Mogadishu(SONNA)– Somali youth representatives were recently told of the importance that the United Nations attaches to young people’s role in national peace-building initiatives, and how political inclusion can enhance this.
The members of the United Nations Somalia - Youth Advisory Board were hearing from one of the world body’s senior officials, the Assistant Secretary-General for Peace-building Support, Oscar Fernandez-Taranco, who was in the Horn of Africa country to see first-hand the linkage between humanitarian, peace-building and development efforts.
“The fact that you have been selected to represent the wider constituency, reflects very much the spirit of how the United Nations, the Secretary-General’s envoy to Somalia and his team can benefit from your wisdom, your engagement and your opinions about what the UN is doing and could do much better,” Mr. Fernandez-Taranco said at their meeting.

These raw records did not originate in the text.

Calculations on orthorhombic MgBaTe2 (Pnma) with r2SCAN+rVV10 yield a root-mean-square displacement of tellurium atoms along a at 298 K of 0.116 Å, a square root of the b-axis mean-square displacement of Te at 298 K of 0.113 Å and an rms thermal displacement of Te atoms parallel to c at 298 K of 0.115 Å.
Calculations on CaPtSbO6 (P-31c) with DFT-r2SCAN yield an rms thermal displacement of Ca atoms parallel to c at 298 K of 0.079 Å, an rms displacement of Ca perpendicular to c at 298 K of 0.086 Å, an rms thermal displacement of Pt atoms parallel to c at 298 K of 0.072 Å, an rms displacement of Pt perpendicular to c at 298 K of 0.058 Å, an rms thermal displacement of Sb atoms parallel to c at 298 K of 0.078 Å and an rms displacement of Sb perpendicular to c at 298 K of 0.064 Å.
With r2SCAN+U, we obtain for trigonal CoGeRuO6 (P-31c) an rms thermal displacement of Co atoms parallel to c at 298 K of 0.075 Å, an rms displacement of Co perpendicular to c at 298 K of 0.066 Å, an rms thermal displacement of Ge atoms parallel to c at 298 K of 0.072 Å, an rms displacement of Ge perpendicular to c at 298 K of 0.059 Å, an rms thermal displacement of Ru atoms parallel to c at 298 K of 0.065 Å and an rms displacement of Ru perpendicular to c at 298 K of 0.053 Å.
With DFT-r2SCAN, we obtain for wurtzite ZnS (P63mc) an rms thermal displacement of Zn atoms parallel to c at 298 K of 0.102 Å, an rms displacement of Zn perpendicular to c at 298 K of 0.102 Å, an rms thermal displacement of S atoms parallel to c at 298 K of 0.088 Å and an rms displacement of S perpendicular to c at 298 K of 0.090 Å.
Calculations on rhombohedral CrMnK3O8 (R3m) with DFT-r2SCAN yield an rms thermal displacement of K atoms parallel to c at 298 K of 0.125 Å, an rms displacement of K perpendicular to c at 298 K of 0.167 Å, an rms thermal displacement of Mn atoms parallel to c at 298 K of 0.108 Å, an rms displacement of Mn perpendicular to c at 298 K of 0.129 Å, an rms thermal displacement of Cr atoms parallel to c at 298 K of 0.107 Å and an rms displacement of Cr perpendicular to c at 298 K of 0.112 Å.
Calculations on orthorhombic In2Cu2O5 (Pna21) with DFT-r2SCAN yield a root-mean-square displacement of oxygen atoms along a at 298 K of 0.074 Å, a square root of the b-axis mean-square displacement of O at 298 K of 0.083 Å and an rms thermal displacement of O atoms parallel to c at 298 K of 0.073 Å.
With DFT-r2SCAN, we obtain for trigonal SnBiLaO6 (P-31c) an rms thermal displacement of La atoms parallel to c at 298 K of 0.069 Å, an rms displacement of La perpendicular to c at 298 K of 0.087 Å, an rms thermal displacement of Bi atoms parallel to c at 298 K of 0.078 Å, an rms displacement of Bi perpendicular to c at 298 K of 0.062 Å, an rms thermal displacement of Sn atoms parallel to c at 298 K of 0.081 Å and an rms displacement of Sn perpendicular to c at 298 K of 0.064 Å.
With r2SCAN+U, we obtain for NiPtO3 (R-3) an rms thermal displacement of Ni atoms parallel to c at 298 K of 0.066 Å, an rms displacement of Ni perpendicular to c at 298 K of 0.063 Å, an rms thermal displacement of Pt atoms parallel to c at 298 K of 0.053 Å, an rms displacement of Pt perpendicular to c at 298 K of 0.047 Å, an rms thermal displacement of O atoms parallel to c at 298 K of 0.071 Å and an rms displacement of O perpendicular to c at 298 K of 0.066 Å.
Calculations on orthorhombic Sr2BaS3 (Immm) with r2SCAN+rVV10 yield a root-mean-square displacement of barium atoms along a at 298 K of 0.095 Å, a square root of the b-axis mean-square displacement of Ba at 298 K of 0.089 Å, an rms thermal displacement of Ba atoms parallel to c at 298 K of 0.095 Å, a root-mean-square displacement of strontium atoms along a at 298 K of 0.094 Å, a square root of the b-axis mean-square displacement of Sr at 298 K of 0.099 Å and an rms thermal displacement of Sr atoms parallel to c at 298 K of 0.093 Å.
With DFT-r2SCAN, we obtain for monoclinic RhLa2CaO6 (P21/c) a root-mean-square displacement of rhodium atoms along a at 298 K of 0.056 Å, a square root of the b-axis mean-square displacement of Rh at 298 K of 0.056 Å, an rms thermal displacement of Rh atoms parallel to c at 298 K of 0.057 Å, a root-mean-square displacement of oxygen atoms along a at 298 K of 0.088 Å, a square root of the b-axis mean-square displacement of O at 298 K of 0.089 Å and an rms thermal displacement of O atoms parallel to c at 298 K of 0.091 Å.
Calculations on BaCaMgAsP (Cmc21) with r2SCAN+rVV10 yield a root-mean-square displacement of barium atoms along a at 298 K of 0.098 Å, a square root of the b-axis mean-square displacement of Ba at 298 K of 0.097 Å, an rms thermal displacement of Ba atoms parallel to c at 298 K of 0.133 Å, a root-mean-square displacement of calcium atoms along a at 298 K of 0.096 Å, a square root of the b-axis mean-square displacement of Ca at 298 K of 0.113 Å and an rms thermal displacement of Ca atoms parallel to c at 298 K of 0.092 Å.
Calculations on Cu2NiO4 (C2/c) with r2SCAN+U yield a root-mean-square displacement of oxygen atoms along a at 298 K of 0.080 Å, a square root of the b-axis mean-square displacement of O at 298 K of 0.070 Å and an rms thermal displacement of O atoms parallel to c at 298 K of 0.078 Å.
Calculated properties

| crystal | space group | system | method | remark | result | experimental value |
|---|---|---|---|---|---|---|
| USbAs | P4/nmm | - | PBEsol+SOC | doubtful | calculated band gap 0.00 eV | - |
| Ir7Al3 | C2/m | - | DFT (r2SCAN) | - | energy of formation -0.52 eV per atom | - |
| Cd3Be2STe4 | Cm | - | hybrid DFT (HSE06) | doubtful | hole mass (harmonic mean over directions) 0.323 m_e | - |
| TaCo6Si5 | Cmmm | at a pressure of 6 GPa | hybrid DFT (HSE06) | - | density of states within about 0.4 eV of the Fermi level 0.284 states/eV per atom | - |
| HfTiFe3Sb2 | R3m | - | DFT (PBEsol) | without LO-TO splitting | top optical phonon 295 cm⁻¹ | - |
| C7H5As | Pc | - | HSE06+D3 | - | calculated smallest direct gap 3.737 eV | - |
| Ti4MnSe8 | R-3m | - | DFT (PBEsol) | - | net moment 0.36 μB per atom | - |
| Sn4GeTe5 | I4/mmm | - | DFT (r2SCAN) | - | volume 31.2 Å³ per atom | - |
| PtAuAg10 | Cm | uniaxial strain ∥ [010]: +0.8% | EAM (force field) | - | energy relative to the unstrained cell 0.515 meV/atom; uniaxial stress, positive in tension 1.221 GPa | - |
| Pb3GeS2Se2 | Cmmm | - | DFT (r2SCAN) | - | energy of formation -0.51 eV per atom | - |
| wolframite InTaO4 | - | +0.5% biaxial strain parallel to (001) | hybrid DFT (HSE06) | - | volume 12.2 Å³ per atom | unstrained InTaO4 (P2/c): volume 11.98 Å³/atom (diffraction) |
| Fe3Ni5 | Cmmm | - | DFT (r2SCAN) | - | net moment 1.55 μB per atom | - |
| CuHg2GaTe4 | I-42m | - | hybrid DFT (HSE06) | - | calculated smallest direct gap 0.532 eV | - |
| CrFe3 | R-3m | - | MACE-MPA-0 (machine-learned potential) | - | shear modulus (Hill average) 83.20 GPa; Young's modulus (Hill average) 213.3 GPa; elastic constant C11 300.7 GPa; elastic constant C12 105.1 GPa; elastic constant C13 84.33 GPa; elastic constant C33 320.0 GPa | - |
| Al6AsP5 | Cm | uniaxial strain ∥ [001]: -2% | DFT (PBEsol) | - | volume 20.7 Å³ per atom | - |
| C25H23NO | C2 | - | r²SCAN+D3(BJ) | doubtful: it includes the strain energy of another functional's geometry | energy of formation -0.09 eV per atom | - |
| KCdCrBr6 | P312 | - | DFT (r2SCAN) | - | net moment 0.33 μB per atom | - |
| Sn2Pb2GeSTe4 | Imm2 | - | HSE06@PBE | - | calculated band gap 0.83 eV | - |
| GeBi2Se2Te2 | R-3m | at 4 GPa | PET-MAD-S 1.6 (machine-learned potential) | - | volume 26.6 Å³ per atom | - |
| Cs2YBiS4 | P2/m | - | DFT (PBEsol) | - | energy of formation -1.36 eV per atom | - |
| NiCu2 | Cmcm | - | r²SCAN-L | - | volume 11.4 Å³ per atom | - |
| TaNiGe | P-62m | - | OFR2 | - | energy of formation -0.36 eV per atom | - |
| BiSeI | P21/m | - | DFT (LDA) | - | mean electron mass 0.21 electron masses | - |
| In5GaP3Sb3 | P3m1 | - | hybrid DFT (HSE06) | doubtful: it includes the strain energy of another functional's geometry | energy of formation -0.20 eV per atom | - |
| rock-salt SnTe | Fm-3m | - | hybrid DFT (HSE06) | - | calculated smallest direct gap 0.244 eV | band gap 0.18 eV (NaCl type, at L) |
| Ba2MoAgO6 | C2/m | - | DFT (PBEsol) | - | density of states within about 0.2 eV of the Fermi level 0.346 states/eV per atom | - |
| Pd4Al3Ga3 | Pc | - | DFT (PBEsol) | - | calculated band gap 0.00 eV | - |
| Li2GeS3 | Imm2 | - | MS-PBEl | - | volume 20.7 Å³ per atom | - |
| monoclinic benzene (C6H6) | P21/c | - | HSE06+D3 | without LO-TO splitting | top optical phonon 3213 cm⁻¹ | - |
| Mg5HgSSe5 | R3 | - | PET-MAD-S 1.6 (machine-learned potential) | - | shear modulus (Hill average) 16.75 GPa; Young's modulus (Hill average) 45.03 GPa; elastic constant C11 72.16 GPa; elastic constant C12 38.89 GPa; elastic constant C13 33.27 GPa; elastic constant C33 79.34 GPa | - |
| Hf2MoCo6Al3 | P4/mmm | +2.4% biaxial strain parallel to (001) | DFT (PBEsol) | - | density of states within about 0.4 eV of the Fermi level 0.691 states/eV per atom; spin polarisation near the Fermi level 4.52 %; largest spin moment on one atom 1.184 μB; mean in-plane stress, positive in tension 6.069 GPa | - |
| Mn4Hg2SeTe5 | Cm | - | hybrid DFT (HSE06) | - | largest spin moment on one atom 4.552 μB | - |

The UN official added that in a country like Somalia – where approximately 80 percent of the population are young, where youth unemployment is high, and where drought and conflict have fuelled displacement and rapid urbanization – they had a unique opportunity to shape the delivery of youth programmes.
The Youth Advisory Board was recently established following an open nomination process. It is made up of 18 young people, nine women and nine men from across the country, and was created to advise the UN system on youth issues in Somalia. The Board aims to strengthen the UN’s engagement with young Somalis and their involvement in political processes and peace-building initiatives as part of the world body’s Youth, Peace and Security Agenda. The Agenda is tied to the UN Security Council’s Resolution 2250, which was adopted in 2015 and emphasizes the importance of youth as agents of change in the maintenance and promotion of peace and security.
Also present at the meeting was the Secretary-General’s Special Representative, James Swan.
UN benefits from youth
In his remarks, Mr. Fernandez-Taranco told the board members that the UN was interested in “benefitting from the knowledge that you have from your communities and the regions that you are coming from, your experience as professionals or as community organizers.”
During their meeting, the youths raised a wide range of views and recommendations related to policy and programming in education, women’s empowerment, people with disabilities and peacebuilding, among others.
Board member Shaima Sallal Mohamed, founder of Golden Girls Sports Centre, an organization that fights against gender-based violence and promotes the education of young women and girls through sports activities, said that being a member of the Youth Advisory Board allowed her to be a voice for other young people in Somalia.
Another board member, Jamila Mohamed Hassan from South West State, highlighted how women can participate in peacebuilding, noting that “women are community leaders and they can significantly contribute to the attainment of peace.”
The need to have a quota for youth representation in Parliament as a way of including young people in the country’s decision-making processes was also one of the key points discussed.
For his part, Mr. Swan told the participants that it was important that UN thinking, programming and decisions are informed by consulting with youth and hearing their thoughts.
“We hope that through the Youth Advisory Board we can have a better understanding of what the youth throughout the country are thinking and what they believe we should understand,” he said.